Two hundred and ninety years were commemorated on August 15, 2004 since the martyrdom, in Constantinople, of Constantin Brâncoveanu, Voivode of Wallachia (*southern province of Romania), together with his sons: Constantin, Ştefan, Radu, Matei, and his son-in-law, treasurer Ianache Văcărescu, one of the most terrible tragedies in Romanian history.
Having come to the throne in 1688, Constantin Brâncoveanu reigned for over a quarter of a century, leaving behind him, for his nation and Church, numerous religious edifices (among which the Monastery of Hurezi), protecting culture, alongside Metropolitan Antim Ivireanul, and defending Orthodoxy on Romanian, as well as foreign, lands. We will herein try to recall the Martyrdom of the Brâncoveanus.
On March 25, 1714, Voivode Constantin Brâncoveanu is deposed by the Turks, taken with his family to Istanbul and emprisoned at Edicule (lit. the prison of the ”Seven Towers”). Until the summer of that year, he will be subjected to ungoing torture in order to confess where his wealth was, as the Turks had surnamed him ”Altân Bei” (the Prince of Gold). After terrible tortures, they managed to get his signature for the gold he had deposed in Venice. On August 15, 1714, on the Feast of the Holy Theotokos, just when the Voivode turned 60 and his Lady, Maria, celebrated her nameday, Constantin Brâncoveanu was taken to the execution place called Ialy Chisc (the Kiosk of the Sea).
Among those present were Sultan Achmed the 3rd, Grand Vizir Gin Ali, representatives of Western Christianity (from France, England, the Hapsburg Empire, Russia – who had not refused the invitation even if it was the Feast of the Holy Theotokos (mentions Romanian historian Nicolae Iorga), as well as many other onlookers.

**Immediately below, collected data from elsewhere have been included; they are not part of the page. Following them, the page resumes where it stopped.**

Simulation summary

formula; theory; remark; result
HfO2-Al2O3-ZrO2 glass (molar ratio 71.7:15.6:12.7); r2SCAN+rVV10; "a learned potential made the glass; this method failed its lab check; its conductivities tend to be low"; AF thermal conductivity at 600 K 1.05 W/m-K
Ge41Te31As28 glass; r2SCAN+rVV10; "a learned potential made the glass; this method failed its lab check; its conductivities tend to be low"; "AF thermal conductivity at 100 K 0.163 W/m-K; AF thermal conductivity at 150 K 0.173 W/m-K; AF thermal conductivity at 200 K 0.177 W/m-K; AF thermal conductivity at 250 K 0.179 W/m-K; AF thermal conductivity at 400 K 0.181 W/m-K; AF thermal conductivity at 500 K 0.182 W/m-K"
compound & symmetry & method & ρ$_{calc}$ [g/cm^3] & signed distance to the hull of all other phases (positive above) [meV atom⁻¹] \\
\hline
CoMo$_{12}$O$_{48}$Si$_{3}$Zn$_{5}$ & I-4, tetragonal & r2SCAN+U & 1.13 & 128 \\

Calculated properties

* BiPO4 in Cmcm, 4 GPa: PET-OMAD-S (machine-learned potential) volume 12.8 Å³ per atom; vs measured: BiPO4 (P21/m) at ambient pressure: volume = 13.44 Å³/atom (diffraction)
* In2Al2N3Sb in Cm: PBEsol volume 17.0 Å³ per atom
* GaAlB2Sb4 in Pmm2, +2% isotropic strain within the (001) plane: AM05 volume 23.7 Å³ per atom
* NbP2 in C2/m: r²SCAN volume 16.1 Å³ per atom
* BaSnF6 in Fm-3m: r²SCAN volume 23.7 Å³ per atom
* Sr3CaMg2 in P4/mmm: AM05 volume 39.6 Å³ per atom
* VTaNb in P3m1: PBEsol volume 16.2 Å³ per atom
* ZrRuRhGa in F-43m: BEEF-vdW volume 15.8 Å³ per atom
* In4Al3As2Sb5 in R3m, +2% uniaxial strain parallel to [0001]: r²SCAN volume 31.1 Å³ per atom
* BeZn3S2Se2 in Cmm2, -0.5% isotropic strain within the (001) plane: r²SCAN volume 19.6 Å³ per atom
* AgAuIn2 in P4/mmm, at 10 GPa: MACE-MPA-0 (machine-learned potential) volume 18.9 Å³ per atom
* Sc2InGaN4 in Pm: PBE0 volume 13.8 Å³ per atom
* Ti2TaMo3 in Cmmm, +2% uniaxial strain parallel to [100]: PBEsol volume 15.7 Å³ per atom
* HfSnO4 in Cmmm: r²SCAN volume 12.4 Å³ per atom
* Ba3Hf3Sb5P in Cm: optPBE-vdW volume 31.3 Å³ per atom
* Ti4S5Te3 in P3m1: r²SCAN+D3(BJ) volume 22.3 Å³ per atom
* Zr3S2Se4 in P-3m1, -2% biaxial strain in the (0001) plane: r²SCAN+rVV10 volume 23.9 Å³ per atom
* Li2CdSnS4 in I-42m, +1.5% isotropic strain within the (001) plane: PBEsol volume 22.4 Å³ per atom; vs measured: unstrained Li2CdSnS4 (Pmn21): volume = 22.48 Å³/atom (296 K, diffraction)
* ThOF2 in Pmmn: SevenNet-0+D3(BJ) (machine-learned potential) volume 12.6 Å³ per atom
* CaMg2Sb2 in P-3m1, +0.5% uniaxial strain parallel to [11-20]: r²SCAN volume 28.6 Å³ per atom; vs measured: unstrained CaMg2Sb2 (P-3m1): volume = 28.51 Å³/atom (diffraction)
* Cd8S3Se5 in R3m: r²SCAN volume 27.5 Å³ per atom
* ZrGe in Fm-3m: LDA volume 19.4 Å³ per atom
* SrCaAuP in F-43m: LDA volume 22.7 Å³ per atom
* SrLaO4 in Cm, +1.5% biaxial strain in the (100) plane: SOGGA volume 15.9 Å³ per atom
* KCaYF6 in P-6: WC volume 13.0 Å³ per atom
* Ti6Mo3WAl2 in I4mm: EAM (force field) (remark: doubtful: it relaxed to a cell whose proportions differ from the given one's by over 8%) volume 16.9 Å³ per atom
* D022 TaAl3 in I4/mmm, +2% isotropic strain within the (001) plane: HSE06 volume 16.2 Å³ per atom; vs measured: unstrained TaAl3 (I4/mmm): volume = 15.75 Å³/atom (293 K, diffraction)
* Pd in R-3m: MEAM (force field) volume 14.7 Å³ per atom; vs measured: Pd (Fm-3m): volume = 14.71 Å³/atom (diffraction)
* MoRu3Si4 in R3: HSE06 volume 13.1 Å³ per atom
* CaYZn2 in Fm-3m: SevenNet-l3i5 (machine-learned potential) volume 23.6 Å³ per atom
* Zn6Se5Te in P3m1: r²SCAN+rVV10 volume 23.4 Å³ per atom
* RbCsBr2 in R-3m: PET-OMat-S (machine-learned potential) volume 46.8 Å³ per atom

The family were allowed to say one last prayer, after which the Sultan offered them their lives if they accepted to convert to mahomedanism. Del Chiaro noted the Voivode’s reply:
“Your Highness. My wealth, as much as it was, you have taken it from me, but my Christian faith is something I will not relinquish. I have been born in it and I have lived in it, it is in my faith that I shall die. I have filled the land of my country with Christian churches and now, you would have me worship in your Turkish djamies? No, Your Highness. I have defended my land, I have watched over my faith. It is always in my faith that I wish to close my eyes, me and my sons.” Then he encouraged his sons thus: “My sons, be brave. We have lost everything we had in this earthly world. All we have left is our souls. Let us not lose them, too, but bring them pure before our Saviour Jesus Christ. Let’s wash our sins with our blood.”

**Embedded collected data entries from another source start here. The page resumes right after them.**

Calculated properties

Ir4EuSrGe4 (space group No. 65)
functional: MACE-MPA-0 (machine-learned potential)
shear modulus (Hill average): 54.97 GPa
Young's modulus (Hill average): 137.4 GPa
highest zone-centre vibration of the computed cell: 228.0 cm⁻¹
energy of mixing from EuIr2Ge2 and SrIr2Ge2 in the I4/mmm structure: 5.441 meV/atom
Poisson's ratio (Hill average): 0.250
longitudinal speed of sound in a polycrystal: 3.842 km/s

NbMo6 (space group R-3m)
functional: PET-OMat-S (machine-learned potential)
shear modulus (Hill average): 101.5 GPa
Young's modulus (Hill average): 266.6 GPa
elastic constant C11: 366.4 GPa
elastic constant C12: 165.2 GPa
elastic constant C13: 181.4 GPa
elastic constant C33: 349.0 GPa

YAsO3 (space group No. 160)
functional: MACE-MPA-0 (machine-learned potential)
shear modulus (Hill average): 21.67 GPa
Young's modulus (Hill average): 59.02 GPa
highest zone-centre vibration of the computed cell: 726.6 cm⁻¹
Poisson's ratio (Hill average): 0.361
longitudinal speed of sound in a polycrystal: 5.049 km/s
transverse speed of sound in a polycrystal: 2.352 km/s

InGeCrF6 (space group No. 143)
functional: rVV10
shear modulus (Hill average): 12.33 GPa
Young's modulus (Hill average): 31.08 GPa
elastic constant C11: 63.07 GPa
elastic constant C12: 32.54 GPa
elastic constant C13: 14.10 GPa
elastic constant C33: 14.24 GPa

CdAuLaGe2 (space group No. 119)
functional: MACE-MPA-0 (machine-learned potential)
shear modulus (Hill average): 24.86 GPa
Young's modulus (Hill average): 67.21 GPa
elastic constant C11: 121.2 GPa
elastic constant C12: 50.67 GPa
elastic constant C13: 56.22 GPa
elastic constant C33: 110.5 GPa

Ti3N (space group R-3c)
functional: GFN1-xTB (tight binding)
shear modulus (Hill average): 66.72 GPa
Young's modulus (Hill average): 178.6 GPa
elastic constant C11: 268.8 GPa
elastic constant C12: 143.5 GPa
elastic constant C13: 138.0 GPa
elastic constant C33: 283.9 GPa

InAlAsBi (space group No. 17)
functional: LDA
shear modulus (Hill average): 23.58 GPa
Young's modulus (Hill average): 61.42 GPa
Poisson's ratio (Hill average): 0.302
longitudinal speed of sound in a polycrystal: 3.709 km/s
transverse speed of sound in a polycrystal: 1.974 km/s
elastic Debye temperature: 213.3 K

ZrHf2Ca3N6 (space group No. 12)
functional: PET-MAD-S 1.6 (machine-learned potential)
shear modulus (Hill average): 135.7 GPa
Young's modulus (Hill average): 323.2 GPa
highest zone-centre vibration of the computed cell: 630.8 cm⁻¹
energy of mixing from CaHfN2 and CaZrN2 in the R-3m structure: 0.773 meV/atom
Poisson's ratio (Hill average): 0.191
longitudinal speed of sound in a polycrystal: 7.153 km/s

The Sultan gave the signal for the execution. The first who was decapitated was treasurer Ianache Văcărescu, followed by the Voivode’s four sons: Constantin, Ştefan, Radu, and then the youngest one, Matei (11). Horrified by his brothers’ death, the small one got scared and faltered. His father told him: “There has never been anyone in our family who lost their faith. If it is possible, one should rather die a thousand times, than deny the faith of his ancestors, for a few years more on earth”. Then the child put his head on the stock and said to the executioner: “I want to die a Christian. Strike.” Petrified with pain, the Voivode murmured: “Lord, Thy will be done”, after which they beheaded him, too.

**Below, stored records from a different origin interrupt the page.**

{"compound": "WMoMnB2", "space_group": "Cmmm", "method": "PBEsol", "lattice constant a [Å]": 8.114, "lattice constant b [Å]": 8.129, "lattice constant c [Å]": 3.147, "density [g/cm³]": 11.40, "mean distance to the nearest neighbour [Å]": 2.128, "shortest distance from Mo to its first shell of neighbours [Å]": 2.307}
{"compound": "hexagonal La3MnBi5", "space_group": "P63/mcm", "method": "PBE", "lattice constant a [Å]": 9.758, "lattice constant c [Å]": 6.612, "experimental value": "a = 9.714, c = 6.488 Å (193 K, diffraction)"}
{"compound": "monoclinic Y3Sc4N7", "space_group": "C2/m", "method": "r²SCAN", "lattice constant a [Å]": 14.48, "lattice constant b [Å]": 3.303, "lattice constant c [Å]": 8.119, "density [g/cm³]": 5.027, "mean distance to the nearest neighbour [Å]": 2.295, "β of the conventional cell [°]": 112.1}
{"compound": "trigonal HfMo5CN5", "space_group": "P3m1", "system": "(11-20) in-plane biaxial strain of -4.5%", "method": "r²SCAN", "lattice constant a [Å]": 2.826, "lattice constant c [Å]": 16.35, "density [g/cm³]": 10.44, "mean distance to the nearest neighbour [Å]": 2.135, "shortest distance from C to its first shell of neighbours [Å]": 2.134, "longest distance from C to its first shell of neighbours [Å]": 2.151}
{"compound": "Ti2NbC2N", "space_group": "I4mm", "method": "PBEsol", "lattice constant a [Å]": 3.062, "lattice constant c [Å]": 12.96, "density [g/cm³]": 6.195, "mean distance to the nearest neighbour [Å]": 2.116, "shortest distance from N to its first shell of neighbours [Å]": 2.095, "longest distance from N to its first shell of neighbours [Å]": 2.211}
{"compound": "rhombohedral Ti2Nb3N5", "space_group": "R-3m", "system": "(11-20) in-plane biaxial strain of -0.5%", "method": "PBE", "lattice constant a [Å]": 3.053, "lattice constant c [Å]": 37.93, "density [g/cm³]": 7.198, "mean distance to the nearest neighbour [Å]": 2.147, "shortest distance from N to its first shell of neighbours [Å]": 2.107, "longest distance from N to its first shell of neighbours [Å]": 2.214}
{"compound": "C54 TiGe2", "space_group": "Fddd", "method": "PBE", "lattice constant a [Å]": 5.071, "lattice constant b [Å]": 8.660, "lattice constant c [Å]": 8.832, "density [g/cm³]": 6.614, "mean distance to the nearest neighbour [Å]": 2.642, "shortest distance from Ti to another atom [Å]": 2.642, "experimental value": "a = 8.618, b = 5.037, c = 8.796 Å (powder XRD, on the paper's own axes), density = 6.69 g/cm³ (TiSi2 type, X-ray)"}
{"compound": "cubic CdS", "space_group": "F-43m", "system": "at 4 gigapascals", "method": "PBEsol", "lattice constant a [Å]": 5.724, "density [g/cm³]": 5.117, "mean distance to the nearest neighbour [Å]": 2.479, "shortest distance from Cd to its first shell of neighbours [Å]": 2.479, "longest distance from Cd to its first shell of neighbours [Å]": 2.479, "change in volume [%]": -5.584, "experimental value": "CdS (F-43m) at ambient pressure: a = 5.818 Å; CdS (hawleyite, F-43m) at ambient pressure: density = 4.835 g/cm³ (X-ray density)"}
{"compound": "orthorhombic V8CrAu2Al", "space_group": "Pmmm", "method": "PBE", "lattice constant a [Å]": 4.829, "lattice constant b [Å]": 4.834, "lattice constant c [Å]": 14.49}
{"compound": "rhombohedral AuAlI4", "space_group": "R-3m", "system": "at 2 gigapascals", "method": "PBE+D3(BJ)", "lattice constant a [Å]": 4.023, "lattice constant c [Å]": 37.40, "density [g/cm³]": 6.953, "mean distance to the nearest neighbour [Å]": 2.870, "shortest distance from Al to its first shell of neighbours [Å]": 2.849, "longest distance from Al to its first shell of neighbours [Å]": 2.849}
{"compound": "monoclinic Ta4Co7Cu", "space_group": "C2/m", "method": "PBEsol", "lattice constant a [Å]": 8.124, "lattice constant b [Å]": 4.741, "lattice constant c [Å]": 8.203, "density [g/cm³]": 13.40, "mean distance to the nearest neighbour [Å]": 2.472, "β of the conventional cell [°]": 109.7}
{"compound": "orthorhombic ErCr3B3C", "space_group": "Cmcm", "method": "PBE", "lattice constant a [Å]": 2.967, "lattice constant b [Å]": 11.41, "lattice constant c [Å]": 9.458}
{"compound": "hexagonal SmFe5In", "space_group": "P63/mmc", "method": "PBE", "lattice constant a [Å]": 5.007, "lattice constant c [Å]": 20.08}
{"compound": "NaCuSe", "space_group": "P4/nmm", "system": "+1.6% biaxial strain in the (110) plane", "method": "PBE", "lattice constant a [Å]": 4.108, "lattice constant c [Å]": 7.008, "density [g/cm³]": 4.651, "mean distance to the nearest neighbour [Å]": 2.704, "shortest distance from Se to its first shell of neighbours [Å]": 2.570, "longest distance from Se to its first shell of neighbours [Å]": 2.570, "experimental value": "unstrained NaCuSe (P4/nmm): a = 4.1, c = 6.82 Å (diffraction)"}
{"compound": "trigonal Cd3SSe2", "space_group": "P-3m1", "system": "at 3 gigapascals", "method": "PBEsol", "lattice constant a [Å]": 3.871, "lattice constant c [Å]": 9.504, "density [g/cm³]": 7.099, "mean distance to the nearest neighbour [Å]": 2.728, "mean distance from the Cd site to its 6 nearest neighbours [Å]": 2.740}
{"compound": "trigonal TiS2", "space_group": "P-3m1", "method": "PBE+D3(BJ)", "lattice constant a [Å]": 3.357, "lattice constant c [Å]": 5.517, "density [g/cm³]": 3.453, "mean distance to the nearest neighbour [Å]": 2.409, "experimental value": "a = 3.408, c = 5.701 Å (CdI2 type), density = 3.22 g/cm³ (293 K)"}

The six decapitated bodies were thrown into the Bosphorous and the heads were carried on sticks along the streets of the city, and then stuck at one of the gates of the Serai and left there for three days, after which they were thrown into the sea. Pious Christians fished the bodies out of the sea and hid them secretly in the Dormition Church in the Island of Halchi. The remains of the martyred Voivode were brought back to the country by his wife, Lady Maria, in 1720 and secretly buried at the Sf. Gheorghe-Nou in Bucharest. The tomb was covered by a white marble slate with no inscription.
Photo: Biserica Sf. Gheorghe Nou, Bucuresti * * * St. George’s Church, Bucharest Built by Martyr Voivode Constantin Brâncoveanu (1654 – 1714)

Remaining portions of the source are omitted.